Something that he mentioned in the presentation had to do with linear algebra and using a matrix of columns which add up to be one. To really jump off into a new level of understanding consciousness, I would think of the totality of experience as something like a matrix of columns which add up, not to 1, but to “=1”. Adding up to 1 is a good enough starting point, as it allows us to think of agents as holes which feel separate on one side and united on the other. Thinking of it as “=1” instead makes it into a portable unity that does something. Each hole recapitulates the totality as well as its own relation to that recapitulation: ‘just like’ unity. From there, the door is open to universal metaphor and local contrasts of degree and kind.

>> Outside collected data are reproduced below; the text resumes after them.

Simulation summary

| compound | space group | case | method | valence band maximum below the vacuum level [eV] | experimental value |
|---|---|---|---|---|---|
| LiSeAsS | Cm | (010) surface, 10.6 Å film | r²SCAN | 5.47 | - |
| BeHg2Te3 | Cmc21 | (100) surface, 6.5 Å film | LDA | 5.49 | - |
| monoclinic SnTe5(100) | P2/m | 5.5 Å film | HSE06 | 5.85 | - |
| SrCaZnAs2 | Cmc21 | (110) surface, 8.2 Å film | HSE06 | 3.54 | - |
| trigonal Cs2CeCl6(0001) | P-3m1 | 12.0 Å film | PBEsol | 6.96 | - |
| RbGaP | C2/m | (010) surface, 5.9 Å film | N12-SX | 2.59 | - |
| orthorhombic LaSO(110) | Cmce | 8.0 Å film | LDA | 3.84 | - |
| orthorhombic RbKC2(010) | Pnma | 8.6 Å film | SCAN+rVV10 | 3.71 | - |
| orthorhombic RbBeF3(001) | P212121 | 6.3 Å film | r²SCAN | 7.72 | - |
| monoclinic LiH2N | C2/c | two-dimensional crystal, 3 layers | LDA | 4.49 | - |
| Ni2Ge3O8 | C2/m | (110) surface, 14.6 Å film | r²SCAN | 6.60 | - |
| monoclinic K3BAs2(110) | C2/c | 12.6 Å film | HISS | 3.32 | - |
| ferberite (FeWO4) | P2/c | (001) surface, 7.4 Å film | BEEF-vdW | 5.95 | - |
| orthorhombic In2SeS(110) | Pmn21 | 7.6 Å film | r²SCAN | 5.80 | - |
| rhombohedral Cu2TeCl6 | R-3 | two-dimensional crystal, 2 layers | HSE06+D3 | 6.83 | - |
| tetragonal InSb(101) | P42/mnm | 12.0 Å film | r²SCAN | 4.91 | InSb (F-43m): ionisation energy = 4.8 eV (photoemission threshold) |
| orthorhombic Mg2ZnO3(010) | Cmmm | 12.7 Å film | r²SCAN+rVV10 | 4.53 | - |
| PbSnSe2 | P4/nmm | (101) surface, 8.0 Å film | PBEsol | 4.35 | - |
| monoclinic VTeI | P21/m | two-dimensional crystal, 1 layer | HSE06+D3 | 5.64 | - |
| trigonal MgSnCoF6(11-20) | P312 | 5.3 Å film | HISS | 8.01 | - |
| Rb2SiH5F | I4mm | (100) surface, 8.6 Å film | HLE17 | 6.01 | - |
| trigonal RbMgCrBr6(11-20) | P312 | 6.6 Å film | r²SCAN | 7.06 | - |
| CsO2Cl | Cmcm | (100) surface, 9.7 Å film | HSE06 | 5.82 | - |
| monoclinic BiBr3 | P21/c | two-dimensional crystal, 2 layers | PBE0@PBE | 8.02 | - |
Simulation summary

hexagonal CsMgCl3 in P63/mmc, -4.5% biaxial strain in the (0001) plane, other dimensions held | DFT (LDA) | energy relative to the unstrained cell 29.11 meV/atom | mean in-plane stress, positive in tension -4.847 GPa
SnSi5 in P3m1, on the lattice of GeSi5 | PET-OMat-S (machine-learned potential) | elastic constant C44 40.81 GPa | Poisson's ratio (Hill average) 0.301 | longitudinal speed of sound in a polycrystal 6.941 km/s | transverse speed of sound in a polycrystal 3.704 km/s | elastic Debye temperature 447.3 K
Ge2ZrSnO6 in No. 160 | DFT-PBEsol | formation energy -1.97 eV/atom
Sb2Te3 in C2/c | DFT-PBEsol | volume 31.0 Å³/atom; vs measured: Sb2Te3 (R-3m): volume = 31.24 Å³/atom (diffraction)
W3MoSe8 in No. 25 | rev-vdW-DF2 (remark: doubtful) | hole mass (harmonic mean over directions) 0.937 m_e
Sn2ZrPtS4Se4, sheet, +3% uniaxial strain in its plane, at right angles to a shortest lattice vector | DFT-r2SCAN | electron affinity 5.48 eV
Ni3Ag3Ga2 in Pmmm | DFT-PBE | theoretical band gap 0.00 eV
TiSi2O6 in C2, +1% biaxial strain in the (100) plane, other dimensions held | DFT-PBE | hole mass (harmonic mean over directions) 2.992 m_e | energy relative to the unstrained cell 0.542 meV/atom | mean in-plane stress, positive in tension 0.657 GPa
Computed values

## La3YO (Pm-3m), on the lattice of La3InO
r²SCAN+SOC results
remark: doubtful
density of electronic states g(E) within roughly 0.2 eV on either side of the Fermi level: 0.749 states/eV per atom

## YPdAlSi$_2$ (I$\bar{4}$m2)
PBEsol results
minimum optical phonon frequency ω$_{min}$ at the Γ point (imaginary modes negative): 96.86 cm-1
basal-plane resistivity due to electron-phonon scattering at room temperature: 38.19 μΩ cm
phonon-limited electrical resistivity ρ$_c$ at room temperature: 27.04 μΩ cm
λ$_e$-ph: 0.354
electron mean free path λ (300 K): 7.211 nm

## AcF$_2$I (P$\bar{3}$m1), uniaxial strain ε = -1.6% along [1$\bar{1}$00]
HSE06+D3(BJ) results
calculated band-gap energy: 5.27 eV

## TaWMo (Amm2)
r2SCAN results
density of electronic states g(E) within roughly 0.2 eV on either side of the Fermi level: 0.442 states/eV per atom
unscreened plasma energy averaged over polarisation directions: 7.185 eV
⟨ρλ⟩ (orientational average): 8.574 10⁻¹⁶ Ω m²

## PdNiGe (P4/nmm), uniaxial strain ε = -1% along [001]
rMS-RPBEl results
density of electronic states g(E) within roughly 0.2 eV on either side of the Fermi level: 0.161 states/eV per atom
ΔE vs. the undeformed cell: 0.759 meV per atom
uniaxial stress σ (positive in tension): -2.111 GPa

## TiNbGaAl (Pmmm), -2% biaxial strain in the (100) plane
HSE06 results
remark: without LO-TO splitting
maximum zone-center phonon frequency (no LO-TO splitting): 345 cm-1

## Ag$_2$SbAlTe$_4$ (I$\bar{4}$)
PBEsol+D3(BJ) results
calculated band-gap energy: 0.63 eV

## MgCdZn$_2$Se$_4$ (I$\bar{4}$2m)
CAM-B3LYP results
Voigt–Reuss–Hill shear modulus: 24.98 GPa
Hill Young's modulus E$_H$: 65.48 GPa
elastic stiffness constant C$_{11}$: 77.21 GPa
elastic stiffness constant C$_{12}$: 46.87 GPa
elastic stiffness constant C$_{13}$: 47.23 GPa
elastic stiffness constant C$_{33}$: 81.16 GPa

## Sc$_2$TaNbGe$_2$ (P$\bar{4}$m2)
LAK results
formation energy from the elements: -0.62 eV atom⁻¹

## ScGa$_4$AlP$_6$ (P3m1)
PET-OMat-S (machine-learned potential) results
remark: doubtful: the cell is unstable against strain in DFT
elastic stiffness constant C$_{11}$: 125.4 GPa
elastic stiffness constant C$_{12}$: 46.86 GPa
elastic stiffness constant C$_{13}$: 39.04 GPa
elastic stiffness constant C$_{33}$: 151.2 GPa
elastic stiffness constant C$_{44}$: -6.40 GPa

## HfTa2 (P-62m)
r2SCAN results
V/N: 19.6 Å³ per atom

## Cu$_3$Al$_5$ (Amm2)
r2SCAN results
electrical resistivity at 300 K: 8.0 μΩ cm

## AgBiOTe (P4/nmm), shear strain of +1.5% between the [001] and [110] directions
r2SCAN results
remark: doubtful: the cell may not be fully relaxed; without LO-TO splitting
maximum zone-center phonon frequency (no LO-TO splitting): 375 cm-1

## SbO2At (Cmcm), +1% biaxial strain in the (001) plane
optB88-vdW results
remark: doubtful: it relaxed to a cell whose proportions differ from the given one's by over 8%
V/N: 24.2 Å³ per atom

## Hf2MnRh (P4/mmm)
PBEsol+SOC results
calculated band-gap energy: 0.00 eV

## CdMgZnSSe2 (Cc), -1.5% uniaxial strain along [010]
r2SCAN results
V/N: 24.5 Å³ per atom

## Al$_4$P$_3$As (P$\bar{4}$m2), (001) in-plane biaxial strain of +1%
r2SCAN results
V/N: 21.3 Å³ per atom

## Hf$_2$Si (I4/mcm), (001) in-plane biaxial strain of +1.2%
HSEsol results
calculated band-gap energy: 0.00 eV

## Sn2AsTe (R-3m)
LDA results
remark: without LO-TO splitting
maximum zone-center phonon frequency (no LO-TO splitting): 140 cm-1

## Na$_3$AsSe$_4$ (I$\bar{4}$3m), lattice fixed to that of Na$_3$PSe$_4$
HSE06 results
calculated E$_g$^dir: 1.582 eV

## CoAsO4 (C2/m), -2.4% biaxial strain in the (100) plane
HSE06+D3(BJ) results
calculated band-gap energy: 4.50 eV

## Sr$_2$HfSnO$_6$ (C2/m)
HSE06 results
calculated band-gap energy: 5.89 eV

## Mg2Zn2S3Se (P3m1), -1% uniaxial strain along [11-20]
LDA results
ΔE vs. the undeformed cell: 0.474 meV per atom
uniaxial stress σ (positive in tension): -0.701 GPa

## NbRuAl$_2$ (P4/mmm)
MACE-MPA-0 (machine-learned potential) results
bulk modulus B$_0$: 163 GPa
Simulation summary

[r²SCAN] orthorhombic Mo2C, (1 1 0) surface, 11.1-Å-thick slab: mean NN distance = 2.054 Å, slab thickness between the outermost nuclei = 9.812 Å, min. internuclear distance = 1.973 Å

Calculated properties

Compound, Space group, Case, Theory, Result
C₄CoLa₃ (310) surface, C2/m, no spin, r²SCAN+rVV10, work function 2.74 eV
Cu3PaSe4, P-43m, -, HSE06 hybrid DFT, calculated band gap 1.27 eV
ordered Ge₀.₀₆₂₅Si₀.₉₃₇₅C, Pm, -, r²SCAN+rVV10, formation energy -0.28 eV per atom
K₂PdS₁₂Si₅, P4/nbm, phosphorus-on-sulfur substitution, "the study of a defect (r²SCAN, along one configuration coordinate)", defect's Huang-Rhys factor 6.1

*mathematics invites to do this, because it inverts the naming function of language. Instead of describing a phenomenon in our experience through a common sense of language, math enumerates relationships between theories about experience. The difference is that language can either project itself publicly or integrate public-facing experiences privately, but math is a language which can only face itself. Through math, reflections of experience are fragmented and re-assembled into an ideal rationality – the ideal rationality which reflects the very ideal of rationality that it embodies.